The current F-Type is just as much a looker as the legend it succeeds. It bears the same long hood and fastback rear profile. The hood is sculpted with a central bulge while bearing functional vents on either side. Like the legend, it is also cantilevered and opens up from the cabin side.
Over in the front are slimmer headlights looking more like its stablemates, the XE, XF, and XJ. The large grille still dominates the center, with larger intakes on either side.
Along its length, it narrows to form that traditional coke bottle shape. Door handles are flush to the body when not in use. It rolls on 19-inch split-spoke wheels. They’re housed in broad haunches behind to give it that prowling cat look.
Like the front, the rear also uses slim LED lighting units. It bears the same, long U-shaped rear glass as that found in the original E-type coupe. The high mount stop lamp is cleverly hidden at the top of the glass. The entire unit rises up to become a functional rear hatch offering more usable space than your average grand tourer.
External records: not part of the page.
Computed values

Crystal & Space group & Case & Method & Remark & Seebeck coefficient S at T = 900 K and doping concentration 1e+18 cm⁻³ [μV K⁻¹] & Seebeck coefficient S at T = 900 K and doping concentration 1e+19 cm⁻³ [μV K⁻¹] & Seebeck coefficient S at T = 900 K and doping concentration 1e+20 cm⁻³ [μV K⁻¹] & Seebeck coefficient S at T = 900 K and doping concentration 1e+21 cm⁻³ [μV K⁻¹] \\
\hline
beta-HfB2O5 & - & mobile holes (h⁺) & r²SCAN with spin–orbit coupling & - & 861 & 663 & 464 & 267 \\
AlAgGeS4 & I-4 & mobile electrons & r²SCAN with spin–orbit coupling & - & -782 & -583 & -385 & -187 \\
V2CaO2F8 & C2/m & mobile electrons & HSE06 with spin–orbit coupling & The electrons are so heavy that they may hop rather than move in bands, which the calculation assumes & -856 & -658 & -459 & -258 \\
Ta3LaO9 & P21/m & mobile holes (h⁺) & HSE06 with spin–orbit coupling & The holes are so heavy that they may hop rather than move in bands, which the calculation assumes & 858 & 660 & 462 & 265 \\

DFT results

| Compound | Space group | Case | Method | Theoretical energy band gap [eV] | experimental value |
|---|---|---|---|---|---|
| CoSe | - | sheet, two layers, turned 180°, Se over Co | HSEsol | 0.0 | - |
| tetragonal OsMnSn4 | I422 | - | r2SCAN | 0.0 | - |
| Mg2Zn4S4TeSe | Cm | - | HSE03 | 1.8 | - |
| monoclinic UAs2O6 | C2/m | - | rVV10 | 1.6 | - |
| hexagonal VSn | P6/mmm | - | r2SCAN | 0.0 | - |
| cubic IrSn2 | Fm-3m | - | LDA | 0.0 | band gap 0 eV (a metal, no gap) |
| orthorhombic MgRuZn | Amm2 | - | PBEsol+DMFT | 0.0 | - |
| orthorhombic ScInN2 | Cmmm | (1,1) superlattice | GW (G0W0@HSE06) | 2.6 | - |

DFT results

Crystal  Space group  System  Theory  Remark  Result  experiment
Co4CuNiAl2  Cmmm  -  PBEsol  -  density of states within about 0.2 eV of the Fermi level 1.331 states/eV per atom; spin polarisation near the Fermi level -67.18 %; largest spin moment on one atom 1.083 μB  -
Zr4VO3N2  R-3m  -  MS-B86bl  -  density of states within about 0.2 eV of the Fermi level 0.309 states/eV per atom; largest spin moment on one atom 2.200 μB  -
ScPdNS  P4/mmm, #123  -  r2SCAN+SOC  -  density of states within about 0.2 eV of the Fermi level 0.250 states/eV per atom  -
holmium digallide (HoGa2)  Fd-3m, #227  -  PBEsol+SOC  -  density of states within about 0.2 eV of the Fermi level 1.662 states/eV per atom; largest spin moment on one atom 3.420 μB; largest orbital moment on one atom, in size 3.797 μB  HoGa2 (P6/mmm): ordered moment = 9.5 μB (for Ho, 4.2 K)
HfTa2Te6  C2/m, #12  under 2 GPa pressure  r2SCAN+D3(BJ)  -  density of states within about 0.2 eV of the Fermi level 0.514 states/eV per atom  -
Mg3Ni2PdGa3  P-6, #174  under uniaxial strain of +1% in the [11-20] direction  optPBE-vdW  doubtful: it relaxed to a cell whose proportions differ from the given one's by over 8%  density of states within about 0.2 eV of the Fermi level 0.465 states/eV per atom; energy relative to the unstrained cell 0.295 meV/atom; uniaxial stress, positive in tension 0.497 GPa  -
Sn3Si2  R-3m, #166  (0001)-plane biaxial strain: +1%  vdW-DF-C09  -  density of states within about 0.2 eV of the Fermi level 0.044 states/eV per atom; energy relative to the unstrained cell 2.071 meV/atom; mean in-plane stress, positive in tension 1.168 GPa  -
Cr2Pd3Ir3  Fmmm, #69  -  PBEsol  -  density of states within about 0.2 eV of the Fermi level 1.086 states/eV per atom; spin polarisation near the Fermi level 43.22 %; shear modulus (Hill average) 147.4 GPa; Young's modulus (Hill average) 374.0 GPa; largest spin moment on one atom 2.144 μB; Poisson's ratio (Hill average) 0.269  -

formula & symmetry & functional & result & observed \\
\hline
LaCuPb3 & Pm-3m & r2SCAN & volume 28.8 Å³/atom & - \\
Na$_3$NbSbO$_2$(PO$_4$)$_3$ & No. 9 & r2SCAN & formation energy -2.35 eV/atom & - \\
RbKCoH5 & Imma & r2SCAN & volume 15.2 Å³/atom & - \\
KBiTi$_2$O$_6$ (potassium bismuth titanium oxide) & No. 146 & HSE06 & calculated band gap 4.11 eV & K0.5Bi0.5TiO3 (alloy, P4mm): optical gap = 3.01 eV (ceramic, direct, UV-visible) \\
KP$_4$O$_6$Cl & No. 191 & rev-vdW-DF2 & density 2.67 g/cm³; energy above competing phases 89 meV/atom & - \\
KBaAlF6 & P3m1 & r2SCAN & density 4.32 g/cm³; energy above competing phases -12 meV/atom; cohesive energy 5.18 eV/atom & - \\
ScZr$_2$Ru$_2$Cu intermetallic & No. 164 & PBE & net magnetic moment 0.00 μB/atom & - \\
Cs2AgGaF6 & Fm-3m & r2SCAN+rVV10 & formation energy -2.75 eV/atom & - \\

The same modern sports car feel extends to the interior. Open those frameless doors, and you’ll be greeted by a very sophisticated yet minimalist interior. Jaguar has spared no expense to upholster it in quality materials.
Start it up and the vehicle seemingly comes to life, with a row of aircon vents rising out of the dash, a fully digital instrument cluster coming to life. The digital infotainment system is paired with a Meridian surround sound system for premium quality. Best of all, it still features Apple CarPlay and Android Auto compatibility.
Perhaps the most surprising about this F-type is the powerplant. This new P300 variant features the new 2.0-liter four-cylinder gasoline engine that produces 296 hp and 400 Nm of torque. Indeed many may scoff of at the seemingly tiny heart, yet 296 horsepower from this one unit is nothing to scoff at. Paired with an 8-speed automatic, it’s capable of going from 0-100 km/h in just 5.7 seconds and on to a top speed of 250 km/h.
Keeping it aloft is an aluminum double wishbone in front and integral link in the rear for fully independent motion. A few more tricks the F-Type employs is electronic steering with variable weighting depending on the speed, suspension with variable damping, as well torque vectoring.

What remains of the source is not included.